Before Russian athletes were banned outright, the Russian Biathlon Union (RBU) had said it would boycott the remaining World Cup and IBU Cup events of this season, citing the need to “avoid the risk of humiliation and security fears for Russian biathletes at these events.”
Tuesday’s news of the suspension of the Russian and Belarusian federations by the IBU was met with condemnation by sporting figures in Russia.
“We consider the decision to suspend the membership of the Russian Biathlon Union in the IBU politicized and not based on any legal document,” said Russian Olympic Committee (ROC) president Stanislav Pozdnyakov.

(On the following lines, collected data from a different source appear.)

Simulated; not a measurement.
{"formula": "Ga3AlSb4", "space_group": "P-43m", "property": "point defect", "of": {"defect": "Ga on Al's site"}, "method": {"name": "DD-RSH-CAM supercell at one k-point, with the atoms held where r²SCAN+rVV10 left them after a search in PBEsol, and corrected for its size", "program": "VASP 6.6.1, with our DFT code for the band gap and the permittivities, and pydefect 0.10.1 for the correction", "known_error": "This sort of defect wasn't checked systematically, but donors' levels deeper than 0.1 eV were 0.4 eV from measured ones on average, and anion vacancies' 0.2 eV."}, "notes": ["Charges from +2 to −2 were calculated, in a supercell of 48 atoms whose images lie 10.6 Å apart. There, at one mean-value k-point, away from Γ, VASP relaxed twelve defect structures with PBEsol, and then, with r²SCAN+rVV10, the best at each charge that the defect held. A relaxation stops, often at its first step in the second functional, once it is predicted to gain under 4 meV more in the first or 8 meV in the second, and that gain is counted. One that runs out of steps may have up to 50 meV left. The size correction (after Kumagai and Oba) uses a static permittivity of 14.8.", "An electron that might trap itself beside it wasn't sought. Only the nearest neighbours are listed, so longer bonds may be left out.", "The remaining notes are on the crystal's structure and ground state.", "Without spin–orbit coupling, a narrow gap in r²SCAN+rVV10 of a compound of Sb, Te, Hg or Tl can be too wide as well as too narrow.", "With spin–orbit coupling a gap in r²SCAN+rVV10 is usually too narrow, so it needn't be nearer the real one than the gap without."], "values": {"host_band_gap_eV": 1.1, "stable_charges": [0], "transition_levels": []}, "structure": {"cell": {"a": 6.119}, "sites": [["Ga", "3c", 0, 0.5, 0.5], ["Al", "1a", 0, 0, 0], ["Sb", "4e", 0.2507, 0.2507, 0.2507]], "relaxed_in": "r²SCAN+rVV10", "starting_structure": "an ordered model of a disordered alloy, made by putting other elements into a structure from the Materials Project or the Crystallography Open Database and relaxing it with the learned potential PET-OMat"}, "ground_state": {"method": "r²SCAN+rVV10", "program": "our DFT code", "energy_above_hull_meV_per_atom": 2, "magnetic_order": "none"}, "notes_on_the_results": {"notes": ["VASP then ran DD-RSH-CAM on one of the defect's structures and on the perfect cell, with the atoms held. Those are the states that were stable in r²SCAN or might become so, and the hybrid hasn't tested any other charge. The valence-band top is the perfect cell's highest level, moved by r²SCAN's step from its k-point to the true top, and the gap of 1.1 eV is DD-RSH-CAM's by our DFT code. These values leave out spin–orbit coupling, which narrows the ground state's gap by 0.22 eV. DD-RSH-CAM's share of exact exchange falls from 100% at short range to 7% at long range, which is the inverse of the crystal's electronic permittivity, and is half way between at 0.4 Å.", "The defect is neutral at every Fermi level, with no level found in the gap. No positive state was found to be stable in the gap. No negative state was found to be stable in the gap.", "Counting from the valence-band top, the study from r²SCAN+rVV10's energies, in HSE06's gap of 1.1 eV, has no level in the gap.", "At a charge of 0, it has 4 Sb at 2.65 Å, where Al had 4 Sb at 2.66 Å."]}, "run_times": {"this_property": ["Our DFT code, r²SCAN DFPT permittivity and Born charges with their ground state (8 atoms, 256 k-points, 256-point k-mesh for the density and further k-points of its own for the field's response): 25 s on 16 vCPUs (AMD EPYC).", "Our DFT code, RPA@r²SCAN dielectric matrix at one q-point with its ground state (8 atoms, 4 k-points, 956 empty bands, 150 eV screening cutoff): 14 s on 16 vCPUs (AMD EPYC).", "Our DFT code, DD-RSH-CAM single point (8 atoms, 5×5×5 k-mesh): 35 s on 16 vCPUs (AMD EPYC).", "Our DFT code, DD-RSH-CAM's screened stand-in single point with band energies (8 atoms, 5×5×5 k-mesh, bands at 2 k-points): 46 s on 16 vCPUs (AMD EPYC).", "Our DFT code, r²SCAN single point, 2 runs (8 atoms): 6 s (54 k-points) and 10 s (256 k-points) on 4 vCPUs (AMD EPYC).", "Our DFT code, r²SCAN single point with band energies, 3 runs (8 atoms, 5×5×5 k-mesh): from 6 s (bands at 4 k-points) to 12 s (bands at 36 k-points) on 4 vCPUs (AMD EPYC), summing to 27 s.", "Our DFT code, HSE06 single point with band energies (8 atoms, 5×5×5 k-mesh, bands at 2 k-points): 44 s on 16 vCPUs (AMD EPYC).", "Our DFT code, r²SCAN DFPT Γ-point phonons, permittivity and Born charges with their ground state (8 atoms, 256 k-points, 256-point k-mesh for the density and further k-points of its own for the field's response): 49 s on 16 vCPUs (AMD EPYC).", "pydefect, finite-size charge corrections, 11 runs: 2 to 3 s each on 4 vCPUs, summing to 23 s.", "Its runs, timed or not, include those on the perfect crystal, and the semilocal search for the defect's structures."]}}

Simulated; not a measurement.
{"formula": "Rb2V3O8", "space_group": "P4bm", "property": "surface energy and band edges", "of": {"face": "(2 0 1)", "terminations": ["O (out of VO2), with VO at 1.57 Å beneath it as cut", "O, with O at 0.15 Å, VO (out of VO2) at 0.96 Å and Rb at 1.27 Å beneath it as cut"]}, "method": {"name": "r²SCAN+U (U = 1 eV on V) on a slab", "program": "dft"}, "notes": ["The cut isn't flat, but goes round some atoms.", "The cut breaks 15.7 Rb–O (2.85 to 3.58 Å) and 3.1 V–O (1.96 Å) bonds per nm², for the two new faces together.", "The slab's two sides differ, so its energy and stress are their means, and any pair of numbers is in the order of the terminations.", "With a U, the d or f electrons at a face may have several states, and no other was sought.", "The slab is bare and stoichiometric. A learned potential (PET-OMat) chose its cut.", "The remaining notes are on the crystal's structure and ground state.", "r²SCAN+U can choose the wrong magnetic order, or give one to a crystal that really has none.", "A U can give moments to a compound with one d electron that really has none, as it does the metal SrVO₃, and VO₂, whose ions really pair."], "caution": "Some of these results are doubtful; see the notes after them.", "structure": {"cell": {"a": 8.898, "c": 5.614}, "sites": [["Rb", "4c", 0.1698, 0.6698, 0], ["V", "2a", 0, 0, 0.4695], ["V", "4c", 0.3664, 0.8664, 0.4749], ["O", "2a", 0, 0, 0.7546], ["O", "2b", 0.5, 0, 0.3594], ["O", "4c", 0.3703, 0.8703, 0.7655], ["O", "8d", 0.085, 0.1929, 0.3672]], "relaxed_in": "r²SCAN+U (U = 1 eV on V)", "starting_structure": "a calculated one from the Materials Project", "slab": {"atoms": 130, "thickness_A": 17.4, "surface_cell": {"a": 8.9, "b": 14.33, "gamma": 90.0}}}, "values": {"mean_surface_energy_J_per_m2": null, "ionisation_energy_eV": null, "electron_affinity_eV": null}, "ground_state": {"method": "r²SCAN+U", "program": "dft", "energy_above_hull_meV_per_atom": 0, "magnetic_order": "ferromagnetic", "kind_of_order_is_decided_in_this_method": false}, "notes_on_the_results": {"notes": ["Those differ slightly, which adds to the error of any difference between the runs, and can by itself fail a check.", "As cut, the slab has an electric field inside, from a polar cut or from charge that passes between its sides, and it wasn't relaxed. Another termination of this face needn't have one. Such a field tilts a slab's levels, and makes its energy depend on its thickness. So its figures are unreliable, and none is given as a value.", "The remaining notes are on the crystal's structure and ground state.", "The magnetic order is undecided, since the lowest states are too close to rank with confidence."], "on_the_method": {"known_error": "None applies, since it gives no value."}}, "run_times": {"this_property": ["The learned potential PET-OMat, first guess at the structure, which DFT may not use (26 atoms): 14 s on 4 vCPUs (AMD EPYC).", "The learned potential PET-OMat, screening and relaxations of candidate slabs, 7 runs: from 9 s (at most 96 atoms) to 7.2 min (at most 200 atoms, 5 faces) on 16 vCPUs, summing to 23 min.", "r²SCAN+U single point (78 atoms, 9 k-points, spin-polarised, cell with vacuum): 21 min on 16 vCPUs (AMD EPYC).", "r²SCAN+U single point (78 atoms, 49 k-points, spin-polarised, cell with vacuum): 59 min on 32 vCPUs (Intel Xeon).", "r²SCAN+U single point, 6 runs (26 atoms, spin-polarised): from 37 s (36 k-points) to 4.4 min (588 k-points) on 4 vCPUs, summing to 9.4 min.", "r²SCAN+U single point, 8 runs (spin-polarised): from 31 s (52 atoms, 6 k-points, cell with vacuum) to 15 min (156 atoms, 6 k-points, cell with vacuum) on 16 vCPUs (AMD EPYC), summing to 42 min.", "r²SCAN+U single point, 3 runs (spin-polarised, cell with vacuum): from 5.2 min (130 atoms, 6 k-points) to 23 min (156 atoms, 21 k-points) on 32 vCPUs (AMD EPYC), summing to 41 min.", "r²SCAN+U relaxation in a fixed cell, 3 runs (spin-polarised): from 92 s (52 atoms, 6 k-points, cell with vacuum, 7 steps) to 2.9 min (78 atoms, 6 k-points, cell with vacuum, 8 steps) on 16 vCPUs, summing to 6.4 min.", "r²SCAN+U single point with band energies (78 atoms, 12 k-points, bands at 29 k-points, spin-polarised, cell with vacuum): 4.5 min on 16 vCPUs (AMD EPYC).", "r²SCAN+U single point with band energies (26 atoms, 16 k-points, bands at 1 k-point, spin-polarised): 26 s on 4 vCPUs (AMD EPYC).", "HSE06 single point with band energies (26 atoms, 16 k-points, bands at 1 k-point, spin-polarised): 70 s on 16 vCPUs (AMD EPYC).", "HSE06 single point (52 atoms, 6 k-points, spin-polarised, cell with vacuum): 61 min on 16 vCPUs (AMD EPYC).", "r²SCAN+U single point, out of memory, 2 runs (130 atoms, 42 k-points, spin-polarised, cell with vacuum): 93 to 95 s each on 32 vCPUs (Intel Xeon).", "Together these used 98 vCPU-hours.", "These runs were for 6 cuts of its faces together."]}}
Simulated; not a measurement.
{"formula": "CrZn2", "space_group": "C2/m", "property": "relaxed structure and formation energy", "method": {"name": "r²SCAN", "program": "dft", "known_error": "On magnetic metals in our tests, it missed measured formation enthalpies by 0.08 eV per atom and volumes by 2% on average. Its competing phases and elements may have used any of our builds. Put on one zero, their energies agreed within 0.13 meV per atom in nine of ten, but about one magnetic run in fifty ended in another state."}, "notes": ["A learned potential took the relaxation's first steps, and DFT finished it. No distortion of lower symmetry was looked for, except any that an order of spins or orbitals brings, so the crystal may be unstable against one.", "The hull is built from a list of measured and predicted phases of these elements, in the same method. Most of those were relaxed by a learned potential and then loosely by DFT, which in a few left the potential's cell as it was.", "In our tests the cohesive energies of 22 transition metals missed by 0.4 eV per atom on average, and a compound carries its elements' errors in proportion.", "The states at the Fermi level are averaged over about 0.1 eV.", "A label such as Zn1 counts that element's sites, in the structure's order.", "The formation energy is relative to antiferromagnetic bcc Cr and hcp Zn.", "r²SCAN puts the magnetic metals Cr, Fe and Co too low in energy beside many of their compounds, so one that has been made can seem unstable, most of all where that element is among its competing phases. In our tests, the formation energies of CoSb, Co₂P, Zr₂Co, HfCo₂, FeGe, FeSi and Cr₃Si lay about 0.1 to 0.2 eV per atom above measured ones, but those of Pt's alloys with Cr or Fe (CrPt₃, FePt, FePt₃ and Fe₃Pt) lay about as far below.", "r²SCAN can give a metal moments that are too large, or that the real one lacks, and can choose the wrong order.", "r²SCAN's large moments on Cr made several metals' volumes over 5% too large in our tests."], "caution": "Some of these results are doubtful; see the notes after them.", "values": {"formation_energy_eV_per_atom": -0.013, "energy_above_hull_meV_per_atom": 101, "cohesive_energy_eV_per_atom": 2.16, "band_gap_eV": 0.0, "states_at_fermi_level_per_eV_per_atom": 0.29, "unenhanced_sommerfeld_coefficient_mJ_per_K2_per_mol_of_atoms": 0.68, "density_g_per_cm3": 7.11, "volume_Å3_per_atom": 14.23, "magnetic_order": "antiferromagnetic", "kind_of_order_is_decided_in_this_method": true, "net_moment_μB_per_formula_unit": 0.0, "dimensions_of_bonding": 3, "is_polar": false, "nearest_neighbours_Å": {"Cr–Cr": 2.64, "Zn–Zn": 2.67, "Cr–Zn": 2.68}, "neighbours": {"Cr": "2 Cr at 2.64 Å and 10 Zn at 2.68 to 2.78 Å [cuboctahedron]", "Zn1": "6 Cr (4 at 2.68 and 2 at 2.75 Å) and 6 Zn (4 at 2.72 and 2 at 2.74 Å) [cuboctahedron]", "Zn2": "8 Zn (4 at 2.67, 2 at 2.74 and 2 at 2.79 Å) and 4 Cr at 2.76 Å [cuboctahedron]", "Zn3": "7 Zn at 2.67 to 2.79 Å and 5 Cr at 2.71 to 2.78 Å [cuboctahedron]"}, "lowest_mixture_of_other_formulas": [{"formula": "CrZn3", "space_group": "Pm-3m", "share_of_atoms": 0.889, "formation_energy_eV_per_atom": -0.018, "structure_is_from": "the Materials Project"}, {"formula": "Cr", "share_of_atoms": 0.111}], "energy_above_that_mixture_meV_per_atom": 3}, "structure": {"cell": {"a": 8.706, "b": 3.748, "c": 5.481, "beta": 107.26}, "sites": [["Cr", "4i", 0.3306, 0, 0.1554], ["Zn", "2a", 0, 0, 0], ["Zn", "2c", 0, 0, 0.5], ["Zn", "4i", 0.3353, 0, 0.6632]], "relaxed_in": "r²SCAN", "before_relaxation": {"source": "a calculated one from the Alexandria database", "space_group": "C2/m", "cell": {"a": 9.1, "b": 3.434, "c": 5.797, "beta": 109.96}, "sites": [["Cr", "4i", 0.3251, 0, 0.1457], ["Zn", "2a", 0, 0, 0], ["Zn", "2c", 0, 0, 0.5], ["Zn", "4i", 0.3341, 0, 0.6659]]}}, "notes_on_the_results": {"notes": ["The crystal lies 101 meV per atom above another structure of this formula, one built by analogy with a form of CrBe₂, in space group P6_3/mmc. That structure has a formation energy of −0.114 eV per atom and 14.2 Å³ per atom, and is listed with 12 atoms in its primitive cell. On its own mesh of k-points, that structure's gap is zero in r²SCAN."]}, "run_times": {"relaxation_and_ground_state": ["The learned potential PET-OMat, first guess at the structure, which DFT may not use (6 atoms): 11 s on 4 vCPUs (AMD EPYC).", "r²SCAN single point, 11 runs (6 atoms, spin-polarised): from 8 s (108 k-points) to 18 s (392 k-points, light settings) on 4 vCPUs (AMD EPYC), summing to 2.6 min.", "r²SCAN single point, 20 runs (spin-polarised): from 5 s (12 atoms, 200 k-points, light settings) to 17 s (12 atoms, 540 k-points) on 16 vCPUs, summing to 2.8 min.", "r²SCAN relaxation, 7 runs (spin-polarised): from 11 s (12 atoms, 240 k-points, 2 steps) to 37 s (12 atoms, 240 k-points, 11 steps) on 16 vCPUs (AMD EPYC), summing to 2.6 min.", "r²SCAN single point with band energies (12 atoms, 540 k-points, bands at 314 k-points, spin-polarised): 37 s on 16 vCPUs (AMD EPYC).", "Together these used 1.8 vCPU-hours."]}}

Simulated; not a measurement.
{"formula": "BaScNpO6", "space_group": "P-31c", "property": "refractive index and optical absorption", "method": {"name": "r²SCAN with spin–orbit coupling, by independent particles, with the shift that would give HSE06's gap without the coupling, and without excitons, local fields or phonons", "program": "dft", "known_error": "In our tests it missed 15 measured gaps of compounds of Tl, Pb or Bi by 0.4 eV on average, mostly too low, and eight refractive indices were 4% too high."}, "notes": ["Each transition is smeared by 0.1 eV, which limits how well an onset is placed.", "The remaining notes are on the crystal's structure and ground state.", "Where empty 5f levels set the gap, that in r²SCAN can be far narrower than a hybrid functional's, and we haven't tested it against measurement.", "With spin–orbit coupling a gap in r²SCAN is usually too narrow, so it needn't be nearer the real one than the gap without."], "caution": "Some of these results are doubtful; see the notes after them.", "structure": {"cell": {"a": 5.575, "c": 11.174}, "sites": [["Ba", "2b", 0, 0, 0], ["Sc", "2c", "1/3", "2/3", 0.25], ["Np", "2d", "2/3", "1/3", 0.25], ["O", "12i", 0.0126, 0.3872, 0.6516]], "relaxed_in": "r²SCAN", "starting_structure": "a calculated one from the Alexandria database"}, "values": {"refractive_index_at_long_wavelengths": 1.99, "electronic_permittivity": 3.96, "refractive_index_at_589_nm": 2.06, "refractive_index_at_589_nm_by_polarisation": {"across c": 2.11, "along c": 1.96}, "birefringence_at_long_wavelengths": 0.125, "birefringence_at_589_nm": 0.145, "abbe_number": 16, "onset_of_direct_absorption_at_1_per_μm_eV": 2.88, "onset_above_band_gap_eV": 0.05, "onset_of_direct_absorption_at_10_per_μm_eV": 3.97, "direct_absorption_at_589_nm_per_μm": 0, "efficiency_of_an_ideal_solar_cell_0.5_μm_thick_by_direct_absorption_percent": 5.4}, "ground_state": {"method": "r²SCAN", "program": "dft", "energy_above_hull_meV_per_atom": 76, "magnetic_order": "none"}, "notes_on_the_results": {"notes": ["Every transition is moved up by 1.64 eV, which without the coupling would make the least direct gap 3.12 eV, as in HSE06. The coupling narrows r²SCAN's least direct gap by 0.26 eV, to 1.23 eV, which the shift makes 2.86 eV. It narrows r²SCAN's band gap by 0.29 eV, and the same change turns the 3.12 eV in HSE06 into 2.83 eV.", "The polarisations' onsets lie close together: their spread, from where one reaches 1 per μm to where all do, is 0.01 eV.", "Up to 10 eV, the mean ε₂, smoothed by 0.1 eV, has 5 peaks, of which the lowest in energy and the most prominent are 0.37 at 3.1 eV, 3.8 at 5.1 eV, 5.7 at 7.6 eV and 4.9 at 9.0 eV.", "Sunlight (AM1.5G) offers 2.9 mA/cm² above the band gap of 2.83 eV, of which a film 500 nm thick on a mirror, with no reflection at its front, absorbs 2.3. With only the radiative loss of a perfect absorber with that gap, a film's efficiency would be 5.4%. That is as uncertain as the absorption near the edge.", "Without the coupling, by the same functional and shift, absorption would reach 1 per μm at 3.20 eV, which is 0.08 eV above its band gap of 3.12 eV; the index at 589 nm would be 2.06; the Abbe number would be 18.9; a film's efficiency would be 2.5%.", "With an empty 5f shell, the real absorption can begin far under HSE06's gap. UO₃'s begins about 1 eV under it (Wei et al., Chem. Sci. 16, 6744, 2025), and uranyl salts absorb from 2.5 eV (Skrodzki et al., Sci. Rep. 8, 11629, 2018), though our HSE06 gives UO₂F₂ a gap of 5.0 eV. The shift exceeds the unshifted direct gap with the coupling, so the strength of the absorption near the edge is uncertain. r²SCAN misplaces the f levels of Np, so the transitions from or to them are unreliable."]}, "run_times": {"this_property": ["HSE06 single point with band energies (18 atoms, 75 k-points, bands at 4 k-points): 81 s on 16 vCPUs (AMD EPYC).", "r²SCAN+SOC single point with band energies (18 atoms, 32 k-points, with a search for the band edges over many further k-points): 4.9 min on 16 vCPUs (Intel Xeon).", "r²SCAN+SOC single point with independent-particle optics (18 atoms, 48 k-points, 3,072-point k-mesh for the optics, 212 empty bands): 58 min on 32 vCPUs (Intel Xeon).", "r²SCAN single point with independent-particle optics (18 atoms, 48 k-points, 3,072-point k-mesh for the optics, 106 empty bands): 5.1 min on 16 vCPUs (Intel Xeon).", "r²SCAN single point with independent-particle optics (18 atoms, 75 k-points, 106 empty bands, k·p interpolation between the k-points): 10 min on 4 vCPUs (Intel Xeon).", "Together these used 34 vCPU-hours."]}}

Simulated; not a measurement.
{"formula": "Ge3AsTe4", "space_group": "Imm2", "property": "relaxed structure and formation energy", "method": {"name": "r²SCAN+rVV10", "program": "dft", "known_error": "On compounds with a large volume per atom in our tests, it missed measured formation enthalpies by 0.06 eV per atom and volumes by 1.7% on average. Its competing phases and elements may have used one too. Put on one zero, their energies agreed within 0.13 meV per atom in nine of ten, but about one magnetic run in fifty ended in another state."}, "notes": ["A learned potential took the relaxation's first steps, and DFT finished it. No distortion of lower symmetry was looked for, except any that an order of spins or orbitals brings, so the crystal may be unstable against one.", "The values with spin–orbit coupling rest on a further run, with no atom moved. All the others leave it out.", "The hull is built from a list of measured and predicted phases of these elements, in the same method. Most of those were relaxed by a learned potential and then loosely by DFT, which in a few left the potential's cell as it was.", "The states at the Fermi level are averaged over about 0.1 eV.", "A label such as Ge1 counts that element's sites, in the structure's order.", "The formation energy is relative to diamond Ge, grey As and trigonal Te.", "Our list of phases has no other structure of this formula, so none was compared."], "structure": {"cell": {"a": 5.93, "b": 11.799, "c": 5.961}, "sites": [["Ge", "2a", 0, 0, 0], ["Ge", "4d", 0, 0.2502, 0.499], ["As", "2b", 0, 0.5, 0.0174], ["Te", "2a", 0, 0, 0.5313], ["Te", "2b", 0, 0.5, 0.519], ["Te", "4d", 0, 0.2504, 0.0312]], "relaxed_in": "r²SCAN+rVV10", "before_relaxation": {"source": "a calculated one from the Alexandria database", "space_group": "Imm2", "cell": {"a": 6.004, "b": 11.834, "c": 6.037}, "sites": [["Ge", "2a", 0, 0, 0], ["Ge", "4d", 0, 0.2501, 0.4999], ["As", "2b", 0, 0.5, 0.0149], ["Te", "2a", 0, 0, 0.5248], ["Te", "2b", 0, 0.5, 0.5151], ["Te", "4d", 0, 0.2542, 0.0251]]}}, "values": {"formation_energy_eV_per_atom": 0.03, "energy_above_hull_meV_per_atom": 84, "cohesive_energy_eV_per_atom": 3.13, "band_gap_eV": 0.0, "states_at_fermi_level_per_eV_per_atom": 0.32, "unenhanced_sommerfeld_coefficient_mJ_per_K2_per_mol_of_atoms": 0.75, "density_g_per_cm3": 6.4, "volume_Å3_per_atom": 26.06, "magnetic_order": "none", "formation_energy_with_spin_orbit_eV_per_atom": 0.036, "band_gap_with_spin_orbit_eV": 0.0, "states_at_fermi_level_with_spin_orbit_per_eV_per_atom": 0.32, "dimensions_of_bonding": 3, "is_polar": true, "nearest_neighbours_Å": {"Ge–Te": 2.79, "As–Te": 2.95}, "neighbours": {"Ge1": "6 Te at 2.79 to 3.17 Å [GeTe₆ octahedron, uneven bonds, angles 86 to 94°]", "Ge2": "6 Te at 2.79 to 3.17 Å [GeTe₆ octahedron, uneven bonds, angles 86 to 94°]", "As": "6 Te (2 at 2.95, 3 at 2.97 and 1 at 2.99 Å)", "Te1": "4 Ge (1 at 2.79, 2 at 2.96 and 1 at 3.17 Å) and 2 As at 2.97 Å", "Te2": "4 Ge (2 at 2.95 and 2 at 2.97 Å) and 2 As at 2.97 and 2.99 Å", "Te3": "5 Ge at 2.79 to 3.17 Å and 1 As at 2.95 Å"}, "lowest_mixture_of_other_formulas": [{"formula": "GeTe", "space_group": "R-3m", "share_of_atoms": 0.625, "formation_energy_eV_per_atom": -0.069, "structure_is_from": "Alexandria"}, {"formula": "GeAs2", "space_group": "Pbam", "share_of_atoms": 0.188, "formation_energy_eV_per_atom": -0.059, "structure_is_from": "the Materials Project"}, {"formula": "Te", "share_of_atoms": 0.188}], "energy_above_that_mixture_meV_per_atom": 84}, "notes_on_the_results": {"notes": ["No lower state came from starting with parallel or opposed spins. The first, coarse run had moments, which died in the relaxation."]}, "run_times": {"relaxation_and_ground_state": ["The learned potential PET-MAD, first guess at the structure, which DFT may not use (8 atoms): 10 s on 4 vCPUs (AMD EPYC).", "r²SCAN+rVV10 single point, 5 runs (8 atoms): from 12 s (144 k-points, light settings) to 34 s (144 k-points, spin-polarised, light settings) on 4 vCPUs (AMD EPYC), summing to 1.9 min.", "r²SCAN+rVV10 single point, 4 runs (16 atoms, spin-polarised, light settings): from 15 s (72 k-points) to 31 s (108 k-points) on 16 vCPUs (AMD EPYC), summing to 83 s.", "r²SCAN+rVV10 relaxation, 3 runs (8 atoms): from 30 s (432 k-points, 8 steps) to 34 s (200 k-points, spin-polarised, 9 steps) on 16 vCPUs (AMD EPYC), summing to 95 s.", "r²SCAN+rVV10 single point with band energies (8 atoms, 240 k-points, bands at 185 k-points): 16 s on 16 vCPUs (AMD EPYC).", "r²SCAN+rVV10 single point with density of states (8 atoms, 5×5×5 k-mesh, 10×10×10 k-mesh for the density of states): 11 s on 16 vCPUs (AMD EPYC).", "r²SCAN+rVV10+SOC single point with density of states (8 atoms, 5×5×5 k-mesh, 10×10×10 k-mesh for the density of states): 53 s on 16 vCPUs (AMD EPYC).", "Together these used 77 vCPU-minutes."]}}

“In addition, this decision of the IBU Executive Board creates a dangerous precedent for all other Russian sports federations.”
Former Russian biathlon boss Vladimir Drachev accused the IBU of being “one of the leaders of the anti-Russian front” in world sport.
“They did everything they could to get the Russian Biathlon Union out of the IBU,” said Drachev.
“What will happen in September at the [IBU] congress is clear. We won’t be invited there. No one will openly support Russia in the current situation…
“Now there will be a chain of suspensions for international federations that look more at the political component than at sports or human factors,” added the former RBU chief.
The current head of the RBU, Viktor Maygurov, suggested the organization would appeal any suspension of its membership with the Court of Arbitration for Sport (CAS) in Switzerland, having already launched an appeal against the ban placed on Russian athletes.
Elsewhere, Russia is awaiting the outcome of a FIFA Congress in Qatar on Thursday, which could see the Russian Football Union (RFU) suspended from the global organization.